3 Parsers
Moritz Strohm edited this page 6 months ago

Parsers

A parser in MoeNavigatorEngine is a class that parses a document with a certain syntax and outputs a DOM (document object model) after parsing it. Parsers read data in chunks and maintain the parsing state so that it doesn't matter how big the chunks are.

MarkupParser

Parsers implementing the MarkupParser interface are used to parse markup languages like (X)HTML, Markdown and others. Each parser must implement three methods:

  • Reset its parsing state to the same state as in initialisation.
  • Read a data packet and parse its content.
  • Output a DOM node tree that has been created from the parsed data.

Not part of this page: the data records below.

monoclinic chromium aluminum indium selenide (Cr2AlInSe6) [Cm] by SevenNet-0 (machine-learned potential) (remark: doubtful: it includes the strain energy of another functional's geometry) -> ΔE_mix vs. Cmc21 CrAlSe3 and Cmc21 CrInSe3 10.53 meV atom⁻¹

Computed values

| crystal | symmetry | system | functional | volume [Å3/atom] | experiment |
|---|---|---|---|---|---|
| PrN | P63mc | - | GGA-PBE | 21.0 | PrN (Fm-3m): volume 17.07 Å³/atom (diffraction) |
| Os6ZnB3 | P-6m2 | - | GGA-PBE | 12.0 | - |
| TiPt | I41/amd | - | GGA-PBE | 15.6 | TiPt (Pm-3m): volume 16.26 Å³/atom (diffraction) |
| CaHfNi4Si4 | P4/mmm | - | r2SCAN meta-GGA | 14.2 | - |
| Fe2SiP | Pmn21 | no spin | r2SCAN meta-GGA | 11.1 | - |
| Gd2Sn | P63/mmc | - | r2SCAN meta-GGA | 28.3 | - |
| Mg2OsIr3 | P63/mmc | no spin | r2SCAN meta-GGA | 16.1 | - |
| Mn2VO5 | C2/c | - | PBE+U | 12.9 | - |
| Cs2AgCuO2 | C2/m | - | r2SCANh | 27.9 | - |
| Mg2Ni3Bi | P-3m1 | - | r2SCAN meta-GGA | 14.9 | - |
| CsAl2NbO6 | P-1 | - | r2SCAN meta-GGA | 14.1 | - |
| Ta2ReCo | Fm-3m | no spin | r2SCAN meta-GGA | 15.2 | - |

MoeNavigatorEngine contains the following markup parser classes:

HTMLParser

Parsing HTML is done with this parser.

PlaintextParser

Anything that is considered plain text can be "parsed" with this parser. In this case, parsing means to read all the text and put it in a DOM text node inserted into a DOM node called "PlainText". This way, plain text documents can be styled the same way as HTML documents: A stylesheet parser is invoked that reads the stylesheet for plain text and after that, the rules for the PlainText node are applied.

XMLParser

The XML parser is separate from the HTML parser because XML is strict contrary to HTML regarding closing tags and syntax. As a result, the XML parser is simpler and smaller than the HTML parser.

StylesheetParser

StylesheetParser implementations parse CSS, LESS or other stylesheet languages and output a DOM where each node hierarchy below the root node represent a selector. These nodes contain the rules that have to be applied to node structures in the DOM of the parsed markup document that match the selector.